An applicable taxpayer is a corporate taxpayer with average annual gross receipts over the prior three years of at least $500 million and who’s made related-party base-erosion payments totaling 3% or more of the corporation’s total deductions for the year.
BEAT is calculated in the following manner. A US corporation first calculates its regular US tax at a rate of 21%. It then recalculates its taxable income for BEAT purposes by adding back base-erosion payments to foreign affiliates. This recalculated taxable income is then multiplied by the BEAT rate, which is 5% for 2018, 10% for 2019 through 2025, and 12.5% for 2026 and beyond. If the regular tax is lower than the BEAT, then the corporation must pay the regular tax plus the amount by which the BEAT exceeds the regular tax.
The base-erosion percentage is determined by dividing the aggregate amount of base-erosion payments by the aggregate amount of the corporation’s aggregate deductions including the base-erosion tax payments for which a deduction is allowed. In determining a taxpayer’s base-erosion payments, items capitalized to COS generally aren’t subject to base erosion because, as previously noted, the IRS views COS as a reduction of sales and not as a deduction.
In the case of a renewable energy project, it may seem that the BEAT provisions would be largely inapplicable because nearly all deductions are part of COS. However, as many renewable energy projects are owned by large institutional investors, the attributes of the project need to roll-up to the investors who can make a corporate-level determination of the BEAT.
The geography of the deduction or contra sale on the tax return wasn’t as crucial prior to TCJA when electricity wasn’t stored and all deductions were immediately expensed—either directly or as part of COS—upon the sale of the electricity.

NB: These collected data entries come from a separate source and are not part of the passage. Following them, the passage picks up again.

DFT results

1. ZrS2IBr (P-1): rev-vdW-DF2 E_form -1.3 eV per atom
2. Cs2LiAgBr2Cl2 (Pmm2, orthorhombic): HSE06 hybrid DFT E_form -1.6 eV per atom
3. Ti2VPd8 (C2/m): SevenNet-0 (machine-learned potential) (remark: doubtful: it relaxed to a cell whose proportions differ from the given one's by over 8%) E_form -0.5 eV per atom
4. Ga2AsSb (P21): HSE06 hybrid DFT (remark: doubtful: it includes the strain energy of another functional's geometry) E_form 0.0 eV per atom
5. SnNi2Se3 (P-3m1, trigonal): DFT (PBEsol) E_form -0.4 eV per atom
6. Ga2Al2NP3 (Cm, monoclinic): HSE06 hybrid DFT E_form -0.6 eV per atom
7. Ru3RhPt (P3m1): TM (remark: doubtful: it includes the strain energy of another functional's geometry) E_form 0.0 eV per atom
8. Rh5Co8Ni3 (P3m1, trigonal): BEEF-vdW (remark: doubtful: it includes the strain energy of another functional's geometry) E_form 0.1 eV per atom
9. SrTiF6 (strontium hexafluorotitanate) (Fm-3m, cubic): HSE06 hybrid DFT E_form -3.8 eV per atom
10. Sn2SiSe3S (Cm, monoclinic): DFT (PBEsol) E_form -0.4 eV per atom
11. AuSn (Pnma, orthorhombic): HSE06 hybrid DFT (remark: doubtful: it includes the strain energy of another functional's geometry) E_form -0.1 eV per atom; vs observed: AuSn (hexagonal, P63/mmc): formation enthalpy = -30.5 kJ/mol (298 K)
12. Ti4FeRu3Al8 (P-43m, cubic): r2SCAN meta-GGA E_form -0.6 eV per atom
13. ordered Cu2SiSe0.5S2.5 (Cm, monoclinic): DFT-LDA (remark: doubtful: it includes the strain energy of another functional's geometry) E_form -0.5 eV per atom
14. PbZrO3 (Pbam): HSE06 hybrid DFT (remark: doubtful: it includes the strain energy of another functional's geometry) E_form -2.6 eV per atom
15. Ta4Mo3 (C2/m): WC (remark: doubtful: it includes the strain energy of another functional's geometry) E_form -0.2 eV per atom
16. ScAl5N6 (P31m, trigonal): optB86b-vdW (remark: doubtful: it includes the strain energy of another functional's geometry) E_form -1.6 eV per atom
17. ordered ZnS0.8Te0.2 (I-4, tetragonal): r²SCAN+D3(BJ) E_form -0.9 eV per atom
18. W3Mo2S10 (Cm), sheet, 1 layer: N12 (remark: doubtful: it includes the strain energy of another functional's geometry) E_form -0.9 eV per atom
19. PbCd3Se2S2 (Cm, monoclinic): N12 E_form -0.5 eV per atom
20. CdHgTe2 (P3m1): r2SCAN meta-GGA E_form -0.4 eV per atom
21. Ti3WIr2 (P4/mmm, tetragonal): PET-OMat-S (machine-learned potential) E_form -0.6 eV per atom
22. SrNb2O6 (strontium metaniobate) (Pbam, orthorhombic): TM (remark: doubtful: it includes the strain energy of another functional's geometry) E_form -2.9 eV per atom
23. Pt3Cu (R-3m): r2SCAN meta-GGA E_form -0.1 eV per atom
24. BaScAs (P4/nmm, tetragonal): r²SCAN+SOC (remark: doubtful: it includes the strain energy of another functional's geometry) E_form -1.1 eV per atom
25. ordered Al0.25Ga0.75BiS2 (P-1, triclinic): DFT (PBEsol) E_form -0.6 eV per atom
26. NbO2I (Pnma, orthorhombic), 2D sheet, layer count 1: r²SCAN+D3(BJ) E_form -2.3 eV per atom
27. ordered Sc4Sn1.5Ge0.5N (Amm2, orthorhombic): r2SCAN meta-GGA E_form -1.2 eV per atom
28. CdGePAs (Cc, monoclinic): r2SCAN meta-GGA E_form -0.2 eV per atom
29. ScPtIn2 (Cmcm, orthorhombic): PET-MAD-S 1.6 (machine-learned potential) E_form -0.8 eV per atom
30. Y4ScAg5 (P4/mmm, tetragonal): HSE06 hybrid DFT (remark: doubtful: it includes the strain energy of another functional's geometry) E_form -0.3 eV per atom
31. Ag2MnCr2S6 (C2/m, monoclinic): PET-OMat-S (machine-learned potential) E_form -0.5 eV per atom
32. K3OBr (P4/mbm, tetragonal): mBEEF (remark: doubtful: it includes the strain energy of another functional's geometry) E_form -1.5 eV per atom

DFT results

Q: What does r²SCAN give for tetragonal Pd-Cu compound Pd3Cu2 in I4/mmm?
A: The volumetric mass density is 10.90 g/cm3, the average nearest-neighbour interatomic distance is 2.612 angstrom and the avg. distance from Pd to its 12 NNs is 2.699 angstrom.

Task: estimate the r²SCAN result for rhombohedral Pb3SrNaB3N6 in R-3m.
Answer: volumetric mass density 6.513 g/cm3, average nearest-neighbour interatomic distance 1.814 angstrom, unit cell dimension a 10.71 angstrom, unit cell dimension c 6.529 angstrom, avg. distance from Sr to its 6 NNs 2.686 angstrom and avg. distance from Pb to its 6 NNs 2.746 angstrom

Q: What does HSE06+D3 give for HfZrS4 in P2/m?
A: The volumetric mass density is 4.691 g/cm3, the average nearest-neighbour interatomic distance is 2.537 angstrom, the avg. distance from Hf to its 6 NNs is 2.535 angstrom and the avg. distance from Zr to its 6 NNs is 2.554 angstrom.

Task: estimate the HSE result for tetragonal InK4Br4Cl in I4/m.
Answer: volumetric mass density 2.866 g/cm3, average nearest-neighbour interatomic distance 3.264 angstrom, unit cell dimension a 10.46 angstrom, unit cell dimension c 6.629 angstrom, avg. distance from Br to its 6 NNs 3.327 angstrom and avg. distance from Cl to its 6 NNs 3.249 angstrom

Task: estimate the r²SCAN result for monoclinic Cr-Ru-Pt compound CrRu3Pt2 in Pm.
Answer: volumetric mass density 15.01 g/cm3, average nearest-neighbour interatomic distance 2.648 angstrom, unit cell dimension a 4.696 angstrom, unit-cell parameter b 4.304 angstrom, unit cell dimension c 4.707 angstrom and β angle of the conventional unit cell 119.9 deg

Q: What does HSE give for tetragonal Sr2Ba2SO3 in I4/mmm?
A: The volumetric mass density is 4.849 g/cm3, the average nearest-neighbour interatomic distance is 2.628 angstrom, the unit cell dimension a is 5.808 angstrom, the unit cell dimension c is 10.76 angstrom, the avg. distance from O to its 6 NNs is 2.811 angstrom and the avg. distance from S to its 6 NNs is 2.911 angstrom.

Task: estimate the r²SCAN result for tetragonal TaCs2Br4I2 in I4/mmm.
Answer: volumetric mass density 4.867 g/cm3, average nearest-neighbour interatomic distance 2.926 angstrom, unit cell dimension a 7.930 angstrom, unit cell dimension c 11.07 angstrom and mean Br NN distance 2.567 angstrom

Q: What does r²SCAN give for monoclinic Al3CuNiPdZrHf2 in Pm?
A: The volumetric mass density is 8.523 g/cm3, the average nearest-neighbour interatomic distance is 2.584 angstrom, the unit cell dimension a is 6.584 angstrom, the unit-cell parameter b is 3.905 angstrom, the unit cell dimension c is 6.616 angstrom and the β angle of the conventional unit cell is 119.8 deg.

For purposes of BEAT, the geography of the deduction—either below or above the line—is more important and requires preparers to be more conscientious in determining the nature and reporting of the costs.
BEAT for Partnerships
To determine the base-erosion percentage for corporate partners in renewable energy projects, partners should carefully review their capitalized costs including those costs incurred at the partnership level. As noted above, to the extent costs can be appropriately capitalized under Section 263A, they’re not subject to BEAT and should be excluded from both the numerator and the denominator in determining the base-erosion payment.
It’s especially important to exclude all costs that are properly capitalized under Section 263A from the numerator and to include all costs that aren’t required to be capitalized in the denominator. This means the more costs that can be treated as non-Section 263A costs and included in the denominator, the lower the base-erosion percentage. Further, to the extent base-erosion payments are determined to be subject to Section 263A, they don’t need to be added back to taxable income in determining the corporate partner’s BEAT.